▶ TASK STATEMENT:
Answer these three short questions using the text on the DDPG critic model.
1. According to its docstring, what does the build_model network map (state, action) pairs to?
2. Which layer combines net_states and net_actions?
3. What loss is passed to self.model.compile?

▶ TEXT EXCERPT:
== Segment start ==
05. DDPG: Critic
DDPG: Critic (Value) Model
Here's what a corresponding critic model may look like:
class Critic:
"""Critic (Value) Model."""
def __init__(self, state_size, action_size):
"""Initialize parameters and build model.
Params
======
state_size (int): Dimension of each state
action_size (int): Dimension of each action
"""
self.state_size = state_size
self.action_size = action_size
# Initialize any other variables here
self.build_model()
def build_model(self):
"""Build a critic (value) network that maps (state, action) pairs -> Q-values."""
# Define input layers
states = layers.Input(shape=(self.state_size,), name='states')
actions = layers.Input(shape=(self.action_size,), name='actions')
# Add hidden layer(s) for state pathway
net_states = layers.Dense(units=32, activation='relu')(states)
net_states = layers.Dense(units=64, activation='relu')(net_states)
# Add hidden layer(s) for action pathway
net_actions = layers.Dense(units=32, activation='relu')(actions)
net_actions = layers.Dense(units=64, activation='relu')(net_actions)
# Try different layer sizes, activations, add batch normalization, regularizers, etc.
# Combine state and action pathways
net = layers.Add()([net_states, net_actions])
net = layers.Activation('relu')(net)
# Add more layers to the combined network if needed
# Add final output layer to prduce action values (Q values)
Q_values = layers.Dense(units=1, name='q_values')(net)
# Create Keras model
self.model = models.Model(inputs=[states, actions], outputs=Q_values)
# Define optimizer and compile model for training with built-in loss function
optimizer = optimizers.Adam()
self.model.compile(optimizer=optimizer, loss='mse')
# Compute action gradients (derivative of Q values w.r.t. to actions)
action_gradients = K.gradients(Q_values, actions)
# Define an additional function to fetch action gradients (to be used by actor model)
self.get_action_gradients = K.function(
inputs=[*self.model.input, K.learning_phase()],
outputs=action_gradients)
== Segment end ==
▶ DATA EXTRACT:
== Segment start ==
0.7708], ["O", 0.7465, 0.4503, 0.8238], ["O", 0.5325, 0.6915, 0.9111], ["Ge", 0.3398, 0.6741, 0.6559], ["O", 0.9627, 0.6056, 0.8654], ["Hf", 0.0286, 0.3685, 0.9298], ["Ge", 0.7544, 0.2215, 0.7519], ["Ge", 0.6945, 0.8354, 0.9001], ["O", 0.0926, 0.4384, 0.8453], ["O", 0.0006, 0.4962, 0.6198], ["Ge", 0.8444, 0.4962, 0.9451], ["O", 0.1519, 0.3117, 0.6184], ["O", 0.1305, 0.0229, 0.7988], ["O", 0.8474, 0.3277, 0.6691], ["O", 0.1593, 0.3196, 0.9648], ["O", 0.468, 0.1887, 0.8472], ["O", 0.501, 0.6857, 0.6664], ["O", 0.6503, 0.3497, 0.6202], ["Ge", 0.8076, 0.6245, 0.688], ["Ge", 0.4292, 0.0075, 0.777], ["O", 0.127, 0.5717, 0.9125], ["Hf", 0.926, 0.2602, 0.8604], ["Ge", 0.8178, 0.6067, 0.8498], ["O", 0.962, 0.6407, 0.6658], ["O", 0.3292, 0.8087, 0.8938]]}, "definitions": "The barrier for holes is the channel's valence edge less the insulator's, and that for electrons is the insulator's conduction edge less the channel's. By our own rule, the glass's valence edge passes over one filled level for every 20 anions, which in oxides usually puts it 0.2 to 0.7 eV under the highest, and with nitrogen can put it further. Its conduction edge passes over up to as many empty levels that are spread over fewer than ten atoms.", "run_times": ["r²SCAN and HSE06 on the channel's crystal (8 atoms): 8 s on 16 vCPUs (Intel Xeon).", "melt, quench and vibrations of the glass with PET-MAD, 6 runs (111 atoms): 2,242 to 2,909 s each on 4 vCPUs (AMD EPYC).", "r²SCAN relaxation of the glass in the DFT code, 6 runs (111 atoms): 162 to 898 s each on 16 vCPUs (AMD EPYC).", "levels of the glass in the DFT code, once with HSE06 and twice with dielectric-dependent PBE0, 6 runs (111 atoms): 508 to 974 s each on 16 vCPUs (AMD EPYC).", "melt and quench of the insulator on the channel with PET-MAD, 10 runs (282 atoms): 1,278 to 1,921 s each on 16 vCPUs (AMD EPYC).", "r²SCAN relaxation of the stack in the DFT code, 10 runs (378 atoms): 232 to 785 s each on 16 vCPUs (Intel Xeon)."]}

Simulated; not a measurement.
{"material": "amorphous Si₇₂B₁₂Al₉Y₇ oxide", "family": "silicate glasses and oxynitrides", "design": {"base": "Si", "second": "B", "second_percent": 12, "third": "Al", "third_percent": 9, "fourth": "Y", "fourth_percent": 7, "nitrogen": 0}, "nominal_atomic_percent": {"Al": 3.15, "B": 4.2, "O": 65.03, "Si": 25.17, "Y": 2.45}, "method": "One cell of this glass, which learned potentials quenched from the melt and DFT then relaxed. One cell's values scatter about the glass's. Springs kept the hot anions from pairing. So fast a quench leaves more disorder than a real glass has, and the composition may really crystallise or unmix. VASP then calculated the cells in r²SCAN+rVV10 at one k-point, without spin. A cell counts as relaxed if no force is over 0.15 eV/Å. A learned potential proposes how the ions follow a strain or a field, and directions in which it slides are pinned. That can leave one cell's modulus a fifth too high. The moduli are Voigt's averages, an upper bound. Neighbours are counted within 1.32 times the cation's usual distance to its three nearest anions, and their means are over the cations. The mean bond length averages each kind of bond's median. The formation energy is from the elements' crystals and molecules, whose runs had their own cutoff and k-meshes, with no correction. The electrons' responses are plain r²SCAN's. The spectrum is of independent electrons on a finer mesh, with the empty bands raised by HSE06's shift. Tauc's line is fitted where α is 30,000 to 200,000 per cm, and no gap is given where it ends well below the cells' lowest transitions. The index is at 633 nm, from ε∞ in a finite field, with that spectrum's dispersion.", "check_against_measurements": {"summary": "Against measurements on dense films and bulk glasses of oxides and oxynitrides, this method's mean error, and its root-mean-square error in a change, were: density 1% low and 5% (45 cases); Young's modulus 18% low and 21% (29 cases); index 1% high and 3% (34 cases); dielectric constant κ 3% low and 37% (76 cases); Tauc gap 13% low and 23% (31 cases, and 1 with no value). Over amorphous materials of all sorts, they were 1% high and 2% for 50 bond lengths, and 1% high and 13% for 53 coordination numbers. No formation energy or thermal conductivity was compared.", "properties": {"density": {"bar": "met", "least_change_taken_as_resolved": "12%"}, "Young's modulus": {"bar": "missed, with an error in a change of 21% (23% among films), against a bar of 11% and 64% for predicting no change", "least_change_taken_as_resolved": "26%"}, "refractive index": {"bar": "missed, with an error in a change of 4.1% among films, against a bar of 3.5% and 19% for predicting no change", "least_change_taken_as_resolved": "7%"}, "dielectric constant κ": {"bar": "missed, with an error in a change of 37% (45% among films), against a bar of 15% and 90% for predicting no change", "least_change_taken_as_resolved": "45%"}, "Tauc gap": {"bar": "missed, with an error in a change of 23%, against a bar of 9% and 39% for predicting no change", "least_change_taken_as_resolved": "26%"}, "mean bond length": {"bar": "missed, with an error in a change of 2.7% among films, against a bar of 2% and 22% for predicting no change", "least_change_taken_as_resolved": "4%"}, "mean coordination number": {"bar": "missed, with an error in a change of 13% (15% among films), against a bar of 10% and 69% for predicting no change", "least_change_taken_as_resolved": "17%"}}}, "atoms_in_the_cell": {"Al": 4, "B": 4, "O": 67, "Si": 26, "Y": 2}, "density_g_per_cm3": 2.397, "youngs_modulus_gpa": 61.437, "mean_coordination": 4.0, "mean_bond_length_angstrom": 1.655, "formation_energy_ev_per_atom": -2.98, "static_dielectric_constant": 4.641, "refractive_index": 1.506, "tauc_gap_ev": 6.88, "bulk_modulus_gpa": 41.149, "shear_modulus_gpa": 24.552, "electronic_dielectric_constant": 2.241, "hse06_gap_between_levels_at_gamma_ev": 6.59, "failures": [], "structure_from_the_learned_potential": {"cubic_cell_side_angstrom": 11.403, "positions_angstrom": {"Al": [[1.403, 2.496, 1.381], [7.329, 1.569, 5.256], [11.191, 10.978, 1.169], [8.627, 0.447, 9.303]], "B": [[2.236, 4.107, 9.304], [0.995, 2.251, 8.41], [5.774, 1.163, 8.981], [3.174, 10.919, 5.053]], "O": [[1.531, 8.049, 10.147], [10.958, 6.965, 4.959], [0.169, 9.931, 8.845], [8.782, 0.722, 4.552], [9.214, 1.849, 1.905], [1.237, 2.732, 5.634], [1.324, 10.404, 11.243], [1.516, 8.412, 6.058], [6.202, 4.826, 10.831], [4.199, 6.678, 4.124], [3.035, 4.902, 2.562], [7.95, 5.319, 1.282], [4.545, 0.608, 8.88], [6.075, 2.318, 8.435], [1.378, 2.263, 3.102], [10.406, 2.6, 4.122], [4.352, 10.184, 5.193], [5.095, 9.921, 10.305], [5.114, 4.137, 3.819], [7.447, 2.948, 6.267], [1.155, 4.488, 10.055], [7.97, 6.508, 9.819], [6.213, 3.36, 1.562], [2.817, 1.921, 0.543], [3.356, 4.842, 9.206], [2.351, 6.115, 0.377], [10.265, 8.899, 6.705], [5.396, 5.842, 1.831], [0.417, 0.269, 5.23], [2.272, 10.401, 4.175], [4.389, 1.815, 2.626], [2.168, 2.923, 8.601], [0.061, 1.343, 0.721], [10.043, 7.868, 9.141], [8.27, 7.917, 1.366], [6.669, 9.019, 5.646], [9.828, 6.199, 2.769], [8.631, 1.75, 8.216], [7.251, 10.196, 0.458], [6.782, 0.383, 9.718], [10.248, 5.23, 9.247], [9.857, 9.981, 0.812], [6.641, 0.134, 6.062], [0.968, 6.577, 2.563], [2.781, 10.074, 9.006], [10.022, 6.519, 0.088], [8.226, 9.942, 2.95], [4.014, 7.228, 10.089], [1.033, 1.113, 7.652], [2.937, 0.592, 5.846], [10.158, 3.422, 11.17], [1.023, 10.106, 2.192], [9.252, 0.923, 10.832], [3.562, 6.859, 7.477], [5.706, 5.93, 8.557], [11.063, 9.431, 4.371], [6.667, 1.982, 3.766], [5.327, 0.738, 0.384], [0.367, 4.691, 4.138], [2.991, 8.574, 0.827], [10.828, 0.155, 2.97], [5.041, 9.8, 7.592], [9.017, 10.321, 8.562], [3.415, 11.003, 1.597], [7.72, 4.249, 8.629], [0.903, 4.151, 1.296], [11.201, 2.667, 8.916]], "Si": [[1.432, 9.604, 9.749], [11.21, 6.104, 3.603], [9.733, 1.357, 3.385], [3.989, 1.093, 1.255], [5.736, 10.208, 6.147], [1.78, 5.425, 1.706], [2.306, 9.967, 1.165], [11.022, 3.97, 9.885], [6.424, 4.867, 1.027], [5.609, 2.834, 2.984], [4.348, 10.396, 8.934], [10.179, 9.251, 8.342], [6.116, 10.946, 11.054], [0.549, 3.097, 4.2], [1.424, 1.19, 6.094], [9.581, 6.542, 9.924], [2.756, 7.449, 11.057], [4.132, 6.207, 8.797], [4.448, 5.464, 3.134], [7.535, 2.852, 7.85], [9.032, 6.497, 1.389], [9.92, 1.96, 0.421], [6.892, 5.353, 9.464], [0.628, 10.691, 3.901], [0.019, 8.375, 5.599], [8.426, 9.531, 1.42]], "Y": [[8.547, 9.92, 4.974], [3.58, 7.891, 5.704]]}}, "structure_relaxed_by_dft": {"cubic_cell_side_angstrom": 11.387, "positions_angstrom": {"Al": [[1.393, 2.497, 1.38], [7.323, 1.569, 5.248], [11.174, 10.957, 1.164], [8.598, 0.452, 9.282]], "B": [[2.247, 4.093, 9.288], [1.001, 2.228, 8.408], [5.755, 1.173, 8.959], [3.179, 10.901, 5.039]], "O": [[1.521, 8.034, 10.138], [10.936, 6.953, 4.962], [0.153, 9.924, 8.832], [8.778, 0.722, 4.561], [9.199, 1.843, 1.904], [1.243, 2.723, 5.637], [1.309, 10.388, 11.23], [1.506, 8.42, 6.069], [6.187, 4.807, 10.803], [4.22, 6.674, 4.124], [3.028, 4.893, 2.578], [7.939, 5.302, 1.272], [4.523, 0.617, 8.868], [6.064, 2.321, 8.398], [1.38, 2.247, 3.099], [10.398, 2.598, 4.117], [4.359, 10.165, 5.183], [5.079, 9.915, 10.298], [5.126, 4.129, 3.816], [7.443, 2.968, 6.232], [1.164, 4.475, 10.047], [7.962, 6.492, 9.818], [6.201, 3.345, 1.552], [2.81, 1.94, 0.537], [3.363, 4.839, 9.181], [2.357, 6.102, 0.384], [10.237, 8.894, 6.696], [5.381, 5.826, 1.819], [0.423, 0.258, 5.225], [2.276, 10.372, 4.164], [4.373, 1.814, 2.634], [2.176, 2.902, 8.595], [0.061, 1.341, 0.719], [10.027, 7.857, 9.124], [8.248, 7.902, 1.358], [6.691, 9.024, 5.655], [9.817, 6.178, 2.763], [8.609, 1.73, 8.166], [7.239, 10.191, 0.465], [6.765, 0.392, 9.7], [10.241, 5.223, 9.231], [9.845, 9.957, 0.793], [6.612, 0.163, 6.073], [0.973, 6.581, 2.572], [2.764, 10.061, 8.996], [10.019, 6.514, 0.093], [8.234, 9.93, 2.949], [4.014, 7.22, 10.071], [1.032, 1.088, 7.649], [2.945, 0.593, 5.83], [10.141, 3.426, 11.161], [1.016, 10.082, 2.192], [9.232, 0.928, 10.807], [3.551, 6.869, 7.461], [5.706, 5.927, 8.529], [11.043, 9.408, 4.362], [6.668, 1.957, 3.746], [5.317, 0.749, 0.388], [0.382, 4.686, 4.138], [2.994, 8.563, 0.824], [10.812, 0.15, 2.962], [5.03, 9.795, 7.586], [8.976, 10.302, 8.553], [3.391, 11.004, 1.589], [7.719, 4.235, 8.62], [0.888, 4.152, 1.309], [11.188, 2.654, 8.912]], "Si": [[1.415, 9.591, 9.737], [11.192, 6.093, 3.606], [9.721, 1.353, 3.384], [3.977, 1.105, 1.252], [5.736, 10.201, 6.147], [1.778, 5.42, 1.714], [2.297, 9.951, 1.165], [11.012, 3.963, 9.875], [6.412, 4.854, 1.016], [5.607, 2.821, 2.979], [4.329, 10.386, 8.926], [10.148, 9.242, 8.332], [6.107, 10.94, 11.041], [0.559, 3.09, 4.202], [1.429, 1.18, 6.092], [9.573, 6.533, 9.913], [2.755, 7.435, 11.039], [4.131, 6.206, 8.773], [4.45, 5.453, 3.134], [7.526, 2.853, 7.815], [9.017, 6.485, 1.387], [9.902, 1.959, 0.419], [6.884, 5.343, 9.443], [0.63, 10.666, 3.892], [0.01, 8.363, 5.6], [8.415, 9.515, 1.416]], "Y": [[8.549, 9.907, 4.976], [3.562, 7.884, 5.684]]}}, "run_times": ["melt and quench on the learned potential PET-MAD-S 1.6 (with VASP's single points, to correct its pressure), 6 runs (100 to 103 atoms): 4,561 to 7,177 s each on 4 vCPUs (AMD EPYC, Intel Xeon).", "r²SCAN+rVV10 relaxation in VASP, 6 runs (100 to 103 atoms): 313 to 926 s each on 16 vCPUs (AMD EPYC).", "r²SCAN response to a field in VASP, 4 runs (100 to 103 atoms): 845 to 1,879 s each on 16 vCPUs (AMD EPYC, Intel Xeon).", "r²SCAN+rVV10 force constants in VASP, 4 runs (100 to 103 atoms): 627 to 889 s each on 16 vCPUs (AMD EPYC).", "r²SCAN+rVV10 elastic constants in VASP, 6 runs (100 to 103 atoms): 819 to 2,569 s each on 16 vCPUs (AMD EPYC, Intel Xeon).", "HSE06 levels in VASP, 4 runs (100 to 103 atoms): 186 to 209 s each on 16 vCPUs (AMD EPYC).", "r²SCAN optical spectrum in VASP, 4 runs (100 to 103 atoms): 501 to 785 s each on 16 vCPUs (AMD EPYC).", "r²SCAN response to a field in VASP (again, by damped steps, as the Born charges had missed their sum rule) (103 atoms): 2,459 s on 16 vCPUs (AMD EPYC)."]}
== Segment end ==
▶ REPLY TO THE TASK:
1. Q-values
2. layers.Add()
3. 'mse'